Mortgage reposession proceedings

I am administering an estate for an intestate who died a year ago. The deceased had a complicated estate with some assets overseas and others subject to a dispute which has not yet been resolved.The estate did not liquid assets the sons borrowed money to pay the IHT. There is a mortgage which was payable on an interest only basis.

The bank has issued proceedings even if the Grant has been obtained this month. They have refused to cash the cheque discharging the interest. They say that the power of sale has arisen. They did not freeze the interest when they were notified of the deceased’s death by the son and so interest continued to accrue. They refused any offers for payment until letters of administration were obtained. The mortgage conditions do not state that they will only communicate with the estate when letters of administration are obtained. The property has more than enough equity to discharge their liability. The Hearing is taking place soon. Can we argue that they are being unreasonable by refusing negotiate with the Personal Representatives? The property is already on the market. Will the mortgage protocol assist my client in resisting the mortgage possession application?

Elizabeth Middleton
Elizabeth Middleton Solicitors

Whilst I can understand the bank refusing to negotiate, or accept payment in settlement until a grant has been obtained and the bank is able to comply with its anti-money laundering procedures, including source of funds, it does seem harsh to proceed with a repossession application. It will not only be the costs of the application that are added to the debt, but also the costs of the LPA receiver (which can be substantial).

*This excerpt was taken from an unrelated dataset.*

When a Zn atom (bonded to 4 O; 3.09 Å from the defect) at an O vacancy (charge +2; the missing O was bonded to 1 In, 1 Ga and 1 Zn; nearest metals In at 2.2 Å, Zn at 2.3 Å, Ga at 2.8 Å, Zn at 3.1 Å and Zn at 3.4 Å) in amorphous In-Ga-Zn oxide (In:Ga:Zn = 1:1:4) is calculated with LAK on r2SCAN geometries (remark: such values missed their lab check; a learned potential made the glass; the sign means little, as η is near 1), the nuclear quadrupole coupling constant C_Q of ⁶⁷Zn is 19.4 MHz. When [Ta(O2)3(H2O)2]⁻ in aqueous solution (distorted dodecahedral, singlet, ligand bound by 6 O; ligand, in any protonation state: peroxide) is calculated with B3LYP-D4/C-PCM with no outer waters, the largest harmonic wavenumber is 3826 cm^-1. When the SiF2I⁺ + I dissociation pathway of isolated SiF2I2⁺ is calculated with ωB97M-V//ωB97X-D3(BJ) (remark: not checked against measurements), the 0 K dissociation energy is 1.39 eV. We ran rev-vdW-DF2 on the CO adlayer on the Al-terminated RuAl(100) surface (1.07 nm² cell) and found that its Φ at 0.9 adsorbates per nm² is 3.60 eV, its average QTAIM (Bader) charge per adsorbate at 0.9 nm⁻² is -0.51 e, its Φ at 5.6 adsorbates per nm² is 4.40 eV, its average QTAIM (Bader) charge per adsorbate at 5.6 nm⁻² is -0.47 e, its Φ at 7.4 adsorbates per nm² is 4.67 eV and its average QTAIM (Bader) charge per adsorbate at 7.4 nm⁻² is -0.47 e. When the reaction CH2CH* + O* → CH2C* + OH* on the Ru(10-15) surface is calculated with RPBE//rev-vdW-DF2, the activation barrier with respect to the separately adsorbed reactants is 1.28 eV. When arsenic in an interstitial position in Ge (charge -1, no free-carrier scattering, 1e20 defects/cm³) is calculated with HSE06 (partly with r2SCAN force constants) + T-matrix and Boltzmann transport (remark: the same calculation in r2SCAN missed its lab check on dopants that give free carriers; from a small supercell, whose images affect the defect strongly), the kL (T = 200 K) is 43.3 W/(m·K), the kL (T = 400 K) is 25.6 W/(m·K) and the kL (T = 600 K) is 18.7 W/(m·K). We ran r2SCAN+rVV10 on a free-standing brookite TiO2(100) slab with 6 cation layers (indexed on a 9.2 × 5.4 × 5.1 Å cell, with 1 H2O taken up on each face per 28 Å² cell) (remark: not checked against measurements) and found that its mean cation Bader charge QB in cation layer 1 from the surface, averaged over the upper and lower faces is 2.27 e, its mean cation Bader charge QB in cation layer 2 from the surface, averaged over the upper and lower faces is 2.35 e and its mean cation Bader charge QB in cation layer 3 from the surface, averaged over the upper and lower faces is 2.35 e. When the etch step (*O)SiF3 + ClF3(g) → *OClF2 + SiF4(g) (ClF3 breaking the last Si-O back bond; once the site has reacted with 1 HF) on non-crystalline SiO2 bearing 4.1 fluorine atoms per nm² (at the Si that starts bonded to F at 1.56, F at 1.57, F at 1.57 and O at 1.61 Å, whose 1.61 Å bond breaks, 1.45 nm² cell) is calculated with HSE06-D3(BJ)//r2SCAN+rVV10 with a CCSD(T) cluster correction (remark: not checked against measurements; one patch of a glass that a learned potential made; one site of one small amorphous model; other bonds change too; the surface is metastable, as it has a lower form), the overall reaction energy (isolated reactants to isolated products) is 0.01 eV and the ΔE_rxn from isolated reactants to adsorbed products (before desorption) is -0.35 eV. When CHC(O)CHC on Mo(110) is calculated with RPBE//rev-vdW-DF2 (remark: the same calculation in rev-vdW-DF2 missed its lab check), the formation energy referenced to gas-phase CH4, H2O and H2 is 4.95 eV. When a free-standing ZrO2 slab (parent phase: monoclinic P21/c, orientation: (-101), cation layers: 8) (with 3 NH3 taken up on each face per 35 Å² cell) is calculated with r2SCAN+rVV10 (remark: the same calculation in HSE06 missed its lab check; some molecules are loosely bound and turn easily; sensitive to the arrangement of H; the k-mesh can miss a band edge), the ionization energy from the bulk VBM at the surface with the higher vacuum level is 4.86 eV and the bulk-referenced IP of the surface with the lower vacuum energy is 4.39 eV. We ran r2SCAN+rVV10 on a shorted FeCAP made of (001)-oriented Pca21 Hf0.5Zr0.5O2 and (111)-oriented, nitrogen-terminated VN electrodes (8 cation planes thick, ordered alloy, rock-salt VN strained to fit the film, abrupt single-domain model, polarization counted from cubic fluorite, planes counted from the interface that the polarization points away from) (remark: not checked against measurements; an electrode reconstructed) and found that its avg. cation Bader charge, cation plane no. 1 is 2.61 e, its avg. cation Bader charge, cation plane no. 2 is 2.66 e, its avg. cation Bader charge, cation plane no. 3 is 2.66 e, its avg. cation Bader charge, cation plane no. 4 is 2.67 e, its avg. cation Bader charge, cation plane no. 5 is 2.67 e and its avg. cation Bader charge, cation plane no. 6 is 2.67 e. When the reaction Ru(dmbd)(CO)2* + H2 → Ru(dmbd)(CO)2(H2) (which leaves the surface) on β-Si3N4(0001) with 6.0 OH and 6.0 NH per nm², carrying the product of Ru(dmbd)(CO)3 → Ru(dmbd)(CO)2* + CO (1.50 nm² cell) is calculated with rev-vdW-DF2//r2SCAN+rVV10 (remark: not checked against measurements; the saddle may be that of another motion; the slab has a lower form), the activation barrier relative to the adsorbed state is 0.45 eV and the transition-state energy referenced to the reactants at infinite separation is 0.37 eV. We ran RPBE//rev-vdW-DF2 on OH adlayer on Si-terminated C54-TiSi2(111) (1.36 nm² cell) (remark: not checked against measurements; the surface itself rearranges) and found that its adsorbate formation energy averaged over the layer, 6.6 nm⁻², with chemical potentials set by H2O(g) and H2(g) is -0.70 eV. We ran LDA on P42/nmc tetragonal HfO2, Er on 6.25% of cation sites, compensating O vacancies on 1.56% of O sites (clamped to the polar phase's (111) plane at +2% biaxial strain, in its own lowest orientation, one quasi-random Hf30Er2O63 cell) (remark: the same calculation in r2SCAN+rVV10 missed its lab check; the tetragonal cell is distorted, and is tetragonal only on average) and found that its average low-frequency dielectric constant at constant strain is 26.7, its static ε^S33 in the film frame, fourfold axis at ~55° to the film normal is 23.4, its lowest eigenvalue of the clamped static dielectric tensor is 19.9, its intermediate principal value of the clamped static dielectric tensor is 27.3 and its greatest principal value of the static relative permittivity tensor at zero strain change is 32.8. When YPdAl (Pnma) (r2SCAN structure, axes b < a < c) is calculated with HSE06, the mean Fermi velocity vF is 5.69 ×10⁵ m/s. When polar Pca2₁ Hf0.5Zr0.5O2 containing Lu on 6.25% of cation sites together with compensating O-site vacancies on 1.56% of O sites (stress-free, one quasi-random Hf15Zr15Lu2O63 cell, uniform polarization reversal through the tetragonal structure) is calculated with LDA (remark: not checked against measurements), the barrier height for polarization switching is 39.8 meV per formula unit, the energy of the switched state relative to the initial state, with the dopant sites unchanged is 9.6 meV per formula unit and the ferroelectric polarization Ps along c, half of the total reversal 2P_s is 51.9 μC cm⁻². When aqueous [CoF3(OH)]²⁻ (tetrahedral, quartet) is calculated with ωB97M-V/SMD//B3LYP-D4 with no outer waters, the min. Co-F Wiberg bond order (WBO) is 0.22, the Co–F Wiberg bond index (highest value) is 0.23 and the Co–OH Wiberg bond index is 0.31. We ran r2SCAN + spin-orbit coupling + Boltzmann transport with a constant mean free path on hexagonal Y5Ir3 (P63/mcm) (r2SCAN structure) (remark: the same calculation in r2SCAN missed its lab check; the structure isn't fully relaxed; the mean Hall coefficient's sign depends on the scattering that is assumed) and found that its effective carrier density derived from the magnitude of the averaged Hall coefficient at 295 K is 1.21 ×10²² cm⁻³ and its ratio of Hall mobility to mean free path (in nm) at 295 K is 1.29 cm² V⁻¹ s⁻¹. When a Ga atom (bonded to 4 O; 3.99 Å from the defect) at an O vacancy (charge 0; the missing O was bonded to 1 In and 2 Zn; nearest metals In at 1.8 Å, Zn at 1.8 Å, Zn at 2.2 Å, Zn at 2.8 Å and In at 3.4 Å) in a-In–Ga–Zn–O with cation ratio In:Ga:Zn = 1:1:2 is calculated with LAK on r2SCAN geometries (remark: such values missed their lab check; a learned potential made the glass; the sign means little, as η is near 1), the ⁷¹Ga NMR quadrupolar coupling parameter C_Q is -13.7 MHz. We ran r2SCAN+rVV10 on one Cl2 molecule in phosphosilicate glass with one P to eight Si (modelled as Si32P4O74) (at one cell's bottleneck, in a ring of 9 Si, 1 P and 10 O atoms, centred 1.9 Å from the nearest atom of the undisturbed glass, closest contact Cl to O 2.76 Å, at the transition state) (remark: the glass is a bond-switching model) and found that its molecular Bader charge is 0.00 e, its bond length r of the molecule is 1.983 Å, its maximum host-atom displacement is 0.77 Å and its strain energy E_strain of the host glass is 0.88 eV. We ran HISS on vacant O site near the boundary between non-crystalline SiO2 and non-crystalline InGaZnO4 (1.3 Å into the amorphous InGaZnO4 from interface 1, total charge 0, reaction: the O vacancy + H2 → 2 H on its cations) (remark: one path at one site in one model; not checked against measurements) and found that its forward energy barrier is 0.82 eV, its activation energy for the reverse reaction, Ea,r is 1.19 eV and its reaction energy ΔEr (EFS − EIS) is -0.37 eV. We ran rev-vdW-DF2 on SiMe3F adsorbed on bare Co(0001) (coverage 1.19 per nm², reacted: split into SiC2H6F (on Co) and CH3 (on Co), 1 Si-C bond opened) (remark: the same calculation in r2SCAN+rVV10 missed its lab check; other products may be lower) and found that its reactive adsorption energy from the gas (negative if exothermic) is -0.75 eV. We ran ωB97M-V//ωB97X-D3(BJ) on the dissociation of gaseous PtBr(CO)2⁺ into Pt(CO)2 and Br⁺ (remark: not checked against measurements) and found that its 0 K dissociation energy is 4.96 eV. When H interstitial defect in a low-density amorphous InGaZnO4 network (5.24 g cm⁻³) (mean over sites) is calculated with HSE06 (relaxed in HSE06) + transition-state theory with r2SCAN prefactors (remark: a learned potential made the glass; not checked against measurements), the log10(rate/s⁻¹) at T = 100 °C, Grotthuss-type proton hop from O to O with the lowest barrier, charge +1 is 4.2, the log10(rate/s⁻¹) at T = 250 °C, Grotthuss-type proton hop from O to O with the lowest barrier, charge +1 is 6.7 and the log10(rate/s⁻¹) at T = 400 °C, Grotthuss-type proton hop from O to O with the lowest barrier, charge +1 is 8.1. We ran r2SCAN+rVV10 on the polar Pca2₁ phase of Hf0.5Zr0.5O2 with 6.25 cat.% Ti ((001) film at +1% biaxial strain, one quasi-random Hf15Zr15Ti2O64 cell, uniform polarization reversal with oxygen crossing the cation planes, through Pbcm) (remark: this method missed its lab check; real films switch at far lower fields) and found that its intrinsic Ec from the steepest slope of the path (forward) is 14.6 MV/cm and its Ec (intrinsic, max. path slope, backward) is 14.7 MV/cm. We ran r2SCAN ΔSCF on an added Al atom (bonded to 1 O at 1.85 Å and 5 N at 1.95 to 2.28 Å; in the electrode's outer plane) at Al on N's site (in the electrode's outer plane) in a stack of metal-insulator-metal stack of monoclinic (010) HfO2 with (001) TiN electrodes and an additional oxygen dose of 7.5 × 10¹⁴ atoms/cm² (remark: atoms' shifts narrowly missed their lab check; one small model of the interface; includes a wider rearrangement of the stack; atoms move off their sites; the oxide's binding energies are probably too high) and found that its Al 2p core-level binding energy referenced to EF and calibrated against one experimental peak is 74.57 eV. When the tetragonal P42/nmc phase of Hf0.5Zr0.5O2 with Ge on 6.25% of the cation sublattice and charge-uncompensated vacancies on 3.12% of the O sublattice (stress-free, one quasi-random Hf15Zr15Ge2O62 cell) is calculated with r2SCAN (remark: the same calculation in r2SCAN+rVV10 missed its lab check; the tetragonal cell has distorted in this method), the ΔE vs. Pca2_1 is 9.8 meV per formula unit. When the reaction CH2* → CH* + H* on Si-terminated tetragonal WSi2(112) is calculated with harmonic transition-state theory on RPBE//rev-vdW-DF2 (remark: the surface itself rearranges), the decadic logarithm of the forward rate coefficient in s⁻¹ at 200 °C is 5.6, the decadic logarithm of the forward rate coefficient in s⁻¹ at 300 °C is 6.9, the decadic logarithm of the forward rate coefficient in s⁻¹ at 400 °C is 7.9 and the log10 of the reverse rate coefficient in s⁻¹ per surface site at 300 °C, for unit coverages of the reacting species is 3.5. We ran r2SCAN ΔSCF on r2SCAN+rVV10 geometries on a C atom (bonded to 3 H and N; one of 8 alike) of intact adsorbed Sn(NMe2)4 on Rh(111) (clean surface) (coverage 1.01 per nm²) (remark: not checked against measurements; partly dissociated, with a bond stretched by over 18%; at best metastable, as a reacted form is lower) and found that its carbon 1s binding-energy shift due to initial-state effects, relative to C bonded to 3 H and N in an isolated TDMASn molecule, aligned to vacuum by adding the adsorbate-free slab's work function is 0.94 eV. When the post-reactive complex in the gas-phase reaction of Pt(CH2CHCH2)2 with HCl to give Pt(CH2CHCH2)Cl and CH3CHCH2 (singlet) is calculated with ωB97X-D3(BJ), the H–C separation for the bond created by the reaction is 1.10 Å and the Mayer bond order of the H–C bond formed in the reaction is 0.96. We ran r2SCAN on a learned potential's geometries on an extra N atom in amorphous TiSi (mean over cells) (remark: a learned potential made the glass; too high, as those sites weren't relaxed in DFT) and found that its median energy of its other sites above the most stable is 1.92 eV. We ran RPBE//rev-vdW-DF2 on the dissociation of adsorbed CH2C(C)CH into adsorbed CH2CC and adsorbed CH on the Ru/Si-terminated (110) surface of CsCl-type RuSi and found that its Ea from the adsorbed reactant is 0.75 eV.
Computed values

Ti impurity in a Σ7 [-111](321) symmetric tilt boundary of BCC Mo, GB solute coverage = 1.08 atoms nm⁻²; DFT (PBEsol) (remark: the same calculation in r2SCAN missed its lab check; the solute's site lies off the boundary plane); segregation energy from its most stable site in bulk Mo (negative if bound) (most stable site) 0.04 eV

I suggest a detailed plan for the marketing of the property and repayment of the outstanding debt should be prepared, and shared with the bank ASAP, to enable it to consider how, and if, it might proceed. The plan might specifically address the issue of the accruing interest as, if the bank can be shown to be in no worse position than when the deceased was alive, a court may be willing to allow the PRs more latitude than the bank is seeking.

I read a report recently, where a debtor objected to a bankruptcy petition on the basis that they had tendered payment, but that had been refused. The judge decided that it was for the creditor to decide how they wanted to pursue the debt, and dismissed the debtor’s application for the petition to be struck out. That case could have had peculiar facts, but is perhaps a reminder that once a debtor is in default, the creditor often has the stronger hand.